The thing that shocked me was that Nextel does not indicate the source of the message on the phone that received it, You just get the text and the date/time stamp it was received.
I called customer service and technical support, both informed me that Nextel there is no way to track the source of such a message (this is blatantly false, they just don't bother to track it), and that there was no way to block such messages by sender. If I didn't want the messages I'd just have to turn off the service all together.
That simply isn't an option as SMS is one of the ways I monitor my systems; ie: all root logins from anyplace other than approved machines get sent to my phone; important client messages get through on SMS when I have my ringer off at night, etc.
In the end all they did was refund my monthly messaging fee.
I finally gave up, called the number that was listed in the messages and threatened criminal and/or civil action if I received any more messages on my cell phone from them.
I haven't received any more junk in the week since that call. In the end I guess I'm out the nickel it cost to call long distance for a minute.
I just can't understand how a company can charge you for incoming messages when they have no way for you to filter them or even know the source of the message. How could they not see anonymous on-way communication as a potential (likely) source of abuse?
Article X: The powers not delegated... by the Constitution...are reserved...to the people
In order to text message me on my cell phone, you must include my nickname enclosed in brackets -- ie: (AnimeFreak). That way spammers have a harder time spamming me.
My GSM/GPRS provider included it in their service, so I made use of it.
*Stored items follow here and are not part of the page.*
Cu 4.402 2.532 23.23
Cu -2.168 3.796 23.23
Cu 2.212 3.796 23.23
Cu 0.022 5.06 23.23
Cu 4.402 5.06 23.23
Cu -2.168 6.325 23.23
Cu 2.212 6.325 23.23
Cu 2.942 0.004 25.295
Cu 7.321 0.004 25.295
Cu 0.752 1.268 25.295
Cu 5.131 1.268 25.295
Cu -1.438 2.532 25.295
Cu 2.942 2.532 25.295
Cu 0.752 3.796 25.295
Cu 5.131 3.796 25.295
Cu -1.438 5.06 25.295
Cu 2.942 5.06 25.295
Cu -3.627 6.325 25.295
Cu 0.752 6.325 25.295

The stack (Cu120H8), relaxed in r2SCAN under constraints:
128
Lattice="8.7588 0 0 -4.3794 7.5854 0 0 0 32" pbc="T T F"
Cu 2.92 0 6.5
Cu 7.299 0 6.5
Cu 0.73 1.264 6.5
Cu 5.109 1.264 6.5
Cu -1.46 2.528 6.5
Cu 2.92 2.528 6.5
Cu 0.73 3.793 6.5
Cu 5.109 3.793 6.5
Cu -1.46 5.057 6.5
Cu 2.92 5.057 6.5
Cu -3.65 6.321 6.5
Cu 0.73 6.321 6.5
Cu 1.46 0 8.564
Cu 5.839 0 8.564
Cu -0.73 1.264 8.564
Cu 3.65 1.264 8.564
Cu 1.46 2.528 8.564
Cu 5.839 2.528 8.564
Cu -0.73 3.793 8.564
Cu 3.65 3.793 8.564
Cu -2.92 5.057 8.564
Cu 1.46 5.057 8.564
Cu -0.73 6.321 8.564
Cu 3.65 6.321 8.564
Cu 0.008 0.003 10.623
Cu 2.193 1.266 10.622
Cu 6.575 1.264 10.617
Cu 0.006 2.529 10.63
Cu 4.384 2.531 10.622
Cu -2.189 3.791 10.623
Cu 2.193 3.796 10.632
Cu 0.004 5.054 10.622
Cu 4.382 5.056 10.63
Cu -2.185 6.319 10.617
Cu 2.198 6.32 10.622
Cu 0.005 7.584 10.611
Cu 7.317 0.004 12.681
Cu 0.746 1.272 12.704
Cu 5.121 1.263 12.672
Cu -1.456 2.526 12.686
Cu 2.926 2.534 12.686
Cu 0.737 3.796 12.708
Cu 5.109 3.791 12.703
Cu -1.458 5.05 12.681
Cu 2.926 5.06 12.708
Cu -3.635 6.324 12.686
Cu 0.741 6.318 12.673
Cu -1.451 7.582 12.672
Cu 3.653 1.266 14.725
Cu -0.724 6.306 14.725
Cu 1.478 7.576 14.724
Cu 1.466 0.026 14.762
Cu -0.689 1.273 14.768
Cu 1.451 2.548 14.803
Cu 5.823 2.542 14.765
Cu -0.712 3.782 14.768
Cu 3.65 3.815 14.798
Cu 1.476 5.04 14.793
Cu 5.82 5.029 14.772
Cu 3.66 6.307 14.766
H 2.917 0.01 15.897
H 5.114 1.279 15.896
H -1.44 2.532 15.894
H 2.91 2.559 15.895
H -1.445 5.041 15.894
H 0.749 6.3 15.895
H 5.103 6.317 15.894
H 2.941 7.565 15.893
Cu 0.001 0.007 17.026
Cu 2.164 1.268 17.023
Cu 0.032 2.528 16.992
Cu 4.403 2.564 17.019
Cu -2.185 3.803 17.027
Cu 2.194 3.796 16.986
Cu 0.035 5.037 17.02
Cu 4.377 5.036 16.994
Cu 2.202 6.289 17.025
Cu 4.382 0.012 17.065
Cu 6.58 1.274 17.063
Cu -2.189 6.326 17.063
Cu 2.922 0.006 19.117
Cu 0.729 1.263 19.086
Cu 5.113 1.271 19.116
Cu -1.448 2.535 19.109
Cu 2.927 2.527 19.098
Cu 0.741 3.79 19.081
Cu 5.121 3.798 19.087
Cu -1.446 5.06 19.109
Cu 2.927 5.051 19.08
Cu 0.734 6.324 19.111
Cu 5.107 6.319 19.108
Cu 2.92 7.581 19.109
Cu 1.467 0.003 21.169
Cu 5.849 0.003 21.175
Cu -0.718 1.265 21.166
Cu 3.659 1.269 21.173
Cu 1.468 2.529 21.158
Cu 5.85 2.534 21.169
Cu -0.715 3.795 21.165
Cu 3.661 3.796 21.158
Cu -2.909 5.058 21.167
Cu 1.472 5.056 21.16
Cu -0.719 6.324 21.175
Cu 3.657 6.319 21.166
Cu 0.016 0.003 23.225
Cu 4.395 0.003 23.225
Cu 2.205 1.267 23.225
Cu 6.585 1.267 23.225
Cu 0.016 2.531 23.225
Cu 4.395 2.531 23.225
Cu -2.174 3.796 23.225
Cu 2.205 3.796 23.225
Cu 0.016 5.06 23.225
Cu 4.395 5.06 23.225
Cu -2.174 6.324 23.225
Cu 2.205 6.324 23.225
Cu 2.935 0.003 25.289
Cu 7.315 0.003 25.289
Cu 0.746 1.267 25.289
Cu 5.125 1.267 25.289
Cu -1.444 2.531 25.289
Cu 2.935 2.531 25.289
Cu 0.746 3.796 25.289
Cu 5.125 3.796 25.289
Cu -1.444 5.06 25.289
Cu 2.935 5.06 25.289
Cu -3.634 6.324 25.289
Cu 0.746 6.324 25.289

The stack (Cu120H8), relaxed in r2SCAN under constraints:
128
Lattice="8.7588 0 0 -4.3794 7.5854 0 0 0 32" pbc="T T F"
Cu 2.92 0 6.5
Cu 7.299 0 6.5
Cu 0.73 1.264 6.5
Cu 5.109 1.264 6.5
Cu -1.46 2.528 6.5
Cu 2.92 2.528 6.5
Cu 0.73 3.793 6.5
Cu 5.109 3.793 6.5
Cu -1.46 5.057 6.5
Cu 2.92 5.057 6.5
Cu -3.65 6.321 6.5
Cu 0.73 6.321 6.5
Cu 1.46 0 8.564
Cu 5.839 0 8.564
Cu -0.73 1.264 8.564
Cu 3.65 1.264 8.564
Cu 1.46 2.528 8.564
Cu 5.839 2.528 8.564
Cu -0.73 3.793 8.564
Cu 3.65 3.793 8.564
Cu -2.92 5.057 8.564
Cu 1.46 5.057 8.564
Cu -0.73 6.321 8.564
Cu 3.65 6.321 8.564
Cu 0.004 0.004 10.622
Cu 2.194 1.263 10.637
Cu 6.57 1.265 10.616
Cu 0.007 2.526 10.622
Cu 4.38 2.528 10.623
Cu -2.185 3.794 10.612
Cu 2.198 3.788 10.624
Cu 0.008 5.055 10.622
Cu 4.384 5.06 10.614
Cu -2.183 6.324 10.623
Cu 2.191 6.321 10.622
Cu 0.002 7.581 10.631
Cu 7.298 0.007 12.679
Cu 0.737 1.264 12.708
Cu 5.111 1.262 12.685
Cu -1.454 2.527 12.673
Cu 2.932 2.523 12.712
Cu 0.75 3.784 12.684
Cu 5.117 3.799 12.671
Cu -1.446 5.057 12.675
Cu 2.932 5.056 12.678
Cu -3.639 6.331 12.678
Cu 0.738 6.314 12.703
Cu -1.451 7.58 12.714
Cu 5.831 2.534 14.727
Cu -0.709 3.787 14.726
Cu -2.908 5.076 14.724
Cu 3.65 6.34 14.727
Cu 1.479 0.031 14.802
Cu 3.626 1.248 14.813
Cu -0.713 1.271 14.761
Cu 1.49 2.494 14.806
Cu 3.649 3.776 14.76
Cu 1.468 5.06 14.763
Cu -0.71 6.329 14.791
Cu 1.433 7.565 14.77
H 7.311 0.003 15.896
H 5.084 1.251 15.892
H -1.441 2.527 15.895
H 0.755 3.786 15.894
H 5.106 3.79 15.897
H 2.917 5.041 15.898
H -1.442 5.091 15.897
H -3.622 6.355 15.895
Cu 0.044 0.018 17.023
Cu 4.376 0.008 16.995
Cu 2.2 1.276 16.972
Cu 0.033 2.517 17.025
Cu 4.361 2.521 17.028
Cu 2.191 3.781 17.024
Cu 0.008 5.106 17.022
Cu 2.179 6.326 17.029
Cu -2.163 6.36 17.018
Cu 6.6 1.259 17.064
Cu -2.178 3.793 17.066
Cu 4.384 5.045 17.065
Cu 2.928 0.015 19.083
Cu 7.317 0 19.112
Cu 0.743 1.272 19.089
Cu 5.12 1.272 19.108
Cu -1.445 2.536 19.118
Cu 2.923 2.536 19.086
Cu 0.73 3.808 19.103
Cu 5.116 3.792 19.121
Cu -1.455 5.068 19.111
Cu 2.922 5.064 19.113
Cu -3.639 6.324 19.109
Cu 0.736 6.339 19.088
Cu 1.475 0.01 21.162
Cu 5.853 0.007 21.168
Cu -0.713 1.271 21.172
Cu 3.66 1.274 21.161
Cu 1.473 2.537 21.161
Cu 5.854 2.535 21.177
Cu -0.717 3.804 21.174
Cu 3.66 3.798 21.172
Cu -2.907 5.064 21.177
Cu 1.47 5.068 21.169
Cu -0.716 6.334 21.164
Cu 3.664 6.327 21.175
Cu 0.018 0.009 23.227
Cu 4.398 0.009 23.227
Cu 2.208 1.273 23.227
Cu 6.587 1.273 23.227
Cu 0.018 2.538 23.227
Cu 4.398 2.538 23.227
Cu -2.171 3.802 23.227
Cu 2.208 3.802 23.227
Cu 0.018 5.066 23.227
Cu 4.398 5.066 23.227
Cu -2.171 6.33 23.227
Cu 2.208 6.33 23.227
Cu 2.938 0.009 25.292
Cu 7.317 0.009 25.292
Cu 0.748 1.273 25.292
Cu 5.128 1.273 25.292
Cu -1.441 2.538 25.292
Cu 2.938 2.538 25.292
Cu 0.748 3.802 25.292
Cu 5.128 3.802 25.292
Cu -1.441 5.066 25.292
Cu 2.938 5.066 25.292
Cu -3.631 6.33 25.292
Cu 0.748 6.33 25.292

The stack (Cu120H8), relaxed in r2SCAN under constraints:
128
Lattice="8.7588 0 0 -4.3794 7.5854 0 0 0 32" pbc="T T F"
Cu 2.92 0 6.5
Cu 7.299 0 6.5
Cu 0.73 1.264 6.5
Cu 5.109 1.264 6.5
Cu -1.46 2.528 6.5
Cu 2.92 2.528 6.5
Cu 0.73 3.793 6.5
Cu 5.109 3.793 6.5
Cu -1.46 5.057 6.5
Cu 2.92 5.057 6.5
Cu -3.65 6.321 6.5
Cu 0.73 6.321 6.5
Cu 1.46 0 8.564
Cu 5.839 0 8.564
Cu -0.73 1.264 8.564
Cu 3.65 1.264 8.564
Cu 1.46 2.528 8.564
Cu 5.839 2.528 8.564
Cu -0.73 3.793 8.564
Cu 3.65 3.793 8.564
Cu -2.92 5.057 8.564
Cu 1.46 5.057 8.564
Cu -0.73 6.321 8.564
Cu 3.65 6.321 8.564
Cu 0.006 0.003 10.624
Cu 2.192 1.264 10.62
Cu 6.576 1.266 10.624
Cu 0.004 2.529 10.629
Cu 4.383 2.526 10.616
Cu -2.184 3.79 10.62
Cu 2.196 3.796 10.624
Cu 0.007 5.059 10.624
Cu 4.382 5.057 10.62
Cu -2.186 6.319 10.616
Cu 2.194 6.321 10.629
Cu 0.006 7.583 10.62
Cu 7.312 0.006 12.689
Cu 0.739 1.267 12.701
Cu 5.121 1.264 12.68
Cu -1.449 2.53 12.702
Cu 2.927 2.53 12.68
Cu 0.743 3.799 12.689
Cu 5.115 3.786 12.675
Cu -1.448 5.057 12.68
Cu 2.928 5.059 12.701
Cu -3.642 6.323 12.68
Cu 0.741 6.322 12.702
Cu -1.455 7.579 12.675
Cu 3.65 1.254 14.727
Cu 5.839 5.047 14.726
Cu 1.45 0.017 14.76
Cu -0.709 1.29 14.793
Cu 1.452 2.519 14.768
Cu 5.867 2.523 14.759
Cu -0.725 3.776 14.768
Cu 3.639 3.809 14.76
Cu 1.481 5.083 14.793
Cu -0.702 6.316 14.759
Cu 3.642 6.312 14.769
Cu 1.464 7.569 14.768
H 2.929 0.006 15.892
H 7.309 0.006 15.892
H 5.132 1.257 15.892
H 2.917 2.547 15.893
H 0.74 3.798 15.892
H 5.12 3.799 15.892
H -1.437 5.05 15.892
H -3.653 6.34 15.893
Cu 0.015 0.027 17.016
Cu 2.182 1.28 17.025
Cu 6.596 1.284 17.016
Cu -0.001 2.513 16.992
Cu -2.16 3.787 17.024
Cu 2.205 3.82 17.016
Cu 0.027 5.077 17.016
Cu 4.372 5.073 17.025
Cu 2.188 6.306 16.992
Cu 0.03 7.579 17.024
Cu 4.399 2.549 17.058
Cu -2.17 6.342 17.058
Cu 2.934 0.018 19.109
Cu 7.306 0.005 19.095
Cu 0.739 1.274 19.083
Cu 5.122 1.274 19.105
Cu -1.448 2.537 19.083
Cu 2.928 2.54 19.105
Cu 0.736 3.798 19.095
Cu 5.124 3.811 19.109
Cu -1.447 5.067 19.105
Cu 2.929 5.067 19.083
Cu -3.641 6.333 19.105
Cu 0.741 6.33 19.083
Cu 1.474 0.014 21.164
Cu 5.854 0.009 21.16
Cu -0.714 1.276 21.156
Cu 3.666 1.278 21.169
Cu 1.473 2.539 21.16
Cu 5.858 2.541 21.164
Cu -0.715 3.802 21.16
Cu 3.664 3.807 21.164
Cu -2.903 5.071 21.169
Cu 1.476 5.069 21.156
Cu -0.712 6.333 21.164
Cu 3.663 6.331 21.161
Cu 0.021 0.013 23.22
Cu 4.401 0.013 23.22
Cu 2.211 1.277 23.22
Cu 6.59 1.277 23.22
Cu 0.021 2.541 23.22
Cu 4.401 2.541 23.22
Cu -2.168 3.806 23.22
Cu 2.211 3.806 23.22
Cu 0.021 5.07 23.22
Cu 4.401 5.07 23.22
Cu -2.168 6.334 23.22
Cu 2.211 6.334 23.22
Cu 2.941 0.013 25.285
Cu 7.32 0.013 25.285
Cu 0.751 1.277 25.285
Cu 5.131 1.277 25.285
Cu -1.439 2.541 25.285
Cu 2.941 2.541 25.285
Cu 0.751 3.806 25.285
Cu 5.131 3.806 25.285
Cu -1.439 5.07 25.285
Cu 2.941 5.07 25.285
Cu -3.628 6.334 25.285
Cu 0.751 6.334 25.285

The stack (Cu120H8), relaxed in r2SCAN under constraints:
128
Lattice="8.7588 0 0 -4.3794 7.5854 0 0 0 32" pbc="T T F"
Cu 2.92 0 6.5
Cu 7.299 0 6.5
Cu 0.73 1.264 6.5
Cu 5.109 1.264 6.5
Cu -1.46 2.528 6.5
Cu 2.92 2.528 6.5
Cu 0.73 3.793 6.5
Cu 5.109 3.793 6.5
Cu -1.46 5.057 6.5
Cu 2.92 5.057 6.5
Cu -3.65 6.321 6.5
Cu 0.73 6.321 6.5
Cu 1.46 0 8.564
Cu 5.839 0 8.564
Cu -0.73 1.264 8.564
Cu 3.65 1.264 8.564
Cu 1.46 2.528 8.564
Cu 5.839 2.528 8.564
Cu -0.73 3.793 8.564
Cu 3.65 3.793 8.564
Cu -2.92 5.057 8.564
Cu 1.46 5.057 8.564
Cu -0.73 6.321 8.564
Cu 3.65 6.321 8.564
Cu 0.003 0.001 10.617
Cu 4.384 0.002 10.629
Cu 2.193 1.261 10.625
Cu 6.572 1.269 10.628
Cu 0.004 2.53 10.629
Cu 4.384 2.527 10.623
Cu -2.182 3.793 10.623
Cu 2.192 3.791 10.62
Cu 0.009 5.057 10.624
Cu 4.385 5.057 10.611
Cu -2.182 6.323 10.619
Cu 2.195 6.324 10.617
Cu 2.931 0 12.702
Cu 7.306 0.004 12.683
Cu 0.734 1.259 12.689
Cu 5.115 1.271 12.705
Cu -1.454 2.535 12.706
Cu 2.923 2.521 12.683
Cu 0.739 3.791 12.702
Cu 5.12 3.792 12.676
Cu -1.439 5.059 12.683
Cu 2.928 5.057 12.67
Cu -3.639 6.322 12.67
Cu 0.748 6.324 12.688
Cu 3.649 3.78 14.725
Cu -2.898 5.057 14.723
Cu 3.656 6.321 14.724
Cu 5.833 0.039 14.776
Cu 3.661 1.244 14.791
Cu 8.009 1.296 14.777
Cu 1.442 2.531 14.77
Cu 5.85 2.521 14.788
Cu -0.708 3.78 14.791
Cu 1.462 5.035 14.761
Cu -0.712 6.344 14.77
Cu -2.891 7.577 14.761
H 7.301 0.021 15.89
H 0.743 1.273 15.893
H 2.931 2.505 15.894
H 5.132 3.757 15.897
H -1.436 5.043 15.894
H 2.923 5.045 15.895
H -3.629 6.318 15.893
H 0.731 6.321 15.893
Cu 2.232 1.246 17.017
Cu 6.582 1.256 16.999
Cu 0.013 2.533 16.996
Cu 4.423 2.482 17.01
Cu 6.599 3.739 17.011
Cu 2.185 3.785 17.026
Cu 0.005 5.019 17.018
Cu -2.169 6.328 17.026
Cu 0.002 7.583 16.996
Cu 4.397 5.041 17.063
Cu 2.191 6.306 17.064
Cu -4.355 7.583 17.062
Cu 5.127 1.242 19.082
Cu 0.75 1.257 19.105
Cu -1.441 2.506 19.082
Cu 2.939 2.519 19.099
Cu 0.743 3.778 19.085
Cu 5.126 3.773 19.104
Cu -1.454 5.039 19.099
Cu 2.933 5.041 19.118
Cu -3.634 6.306 19.117
Cu 0.733 6.304 19.104
Cu -1.445 7.572 19.085
Cu 2.933 7.571 19.112
Cu 3.67 1.247 21.158
Cu -0.71 1.251 21.164
Cu 1.48 2.517 21.162
Cu 5.86 2.509 21.159
Cu -0.71 3.776 21.158
Cu 3.67 3.777 21.17
Cu -2.901 5.039 21.171
Cu 1.476 5.041 21.168
Cu -0.715 6.306 21.163
Cu 3.668 6.307 21.176
Cu -2.897 7.572 21.167
Cu 1.476 7.57 21.164
Cu 2.214 1.25 23.223
Cu 6.594 1.25 23.223
Cu 0.025 2.514 23.223
Cu 4.404 2.514 23.223
Cu -2.165 3.778 23.223
Cu 2.214 3.778 23.223
Cu 0.025 5.042 23.223
Cu 4.404 5.042 23.223
Cu -2.165 6.307 23.223
Cu 2.214 6.307 23.223
Cu -4.355 7.571 23.223
Cu 0.025 7.571 23.223
Cu 0.755 1.25 25.287
Cu 5.134 1.25 25.287
Cu -1.435 2.514 25.287
Cu 2.944 2.514 25.287
Cu 0.755 3.778 25.287
Cu 5.134 3.778 25.287
Cu -1.435 5.042 25.287
Cu 2.944 5.042 25.287
Cu -3.625 6.307 25.287
Cu 0.755 6.307 25.287
Cu -1.435 7.571 25.287
Cu 2.944 7.571 25.287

Yup, after about 1.5 years of no spam, suddenly, I started to receive SMS messages in spanish! I called Verizon and told them that since they were just a dozen or so junk messages, I was igonring them, but that they should remove the 10cent per message charge from my bill.
The Verizon droid told me that she would 'enhance' my service to a $2.99 per month charge where I would be able to receive 'unlimited' SMS messages!
To make a long story short, I got those charges removed but decided to remove the SMS option from the cellphone because there is no winning when the cellphone company colludes with the spammers.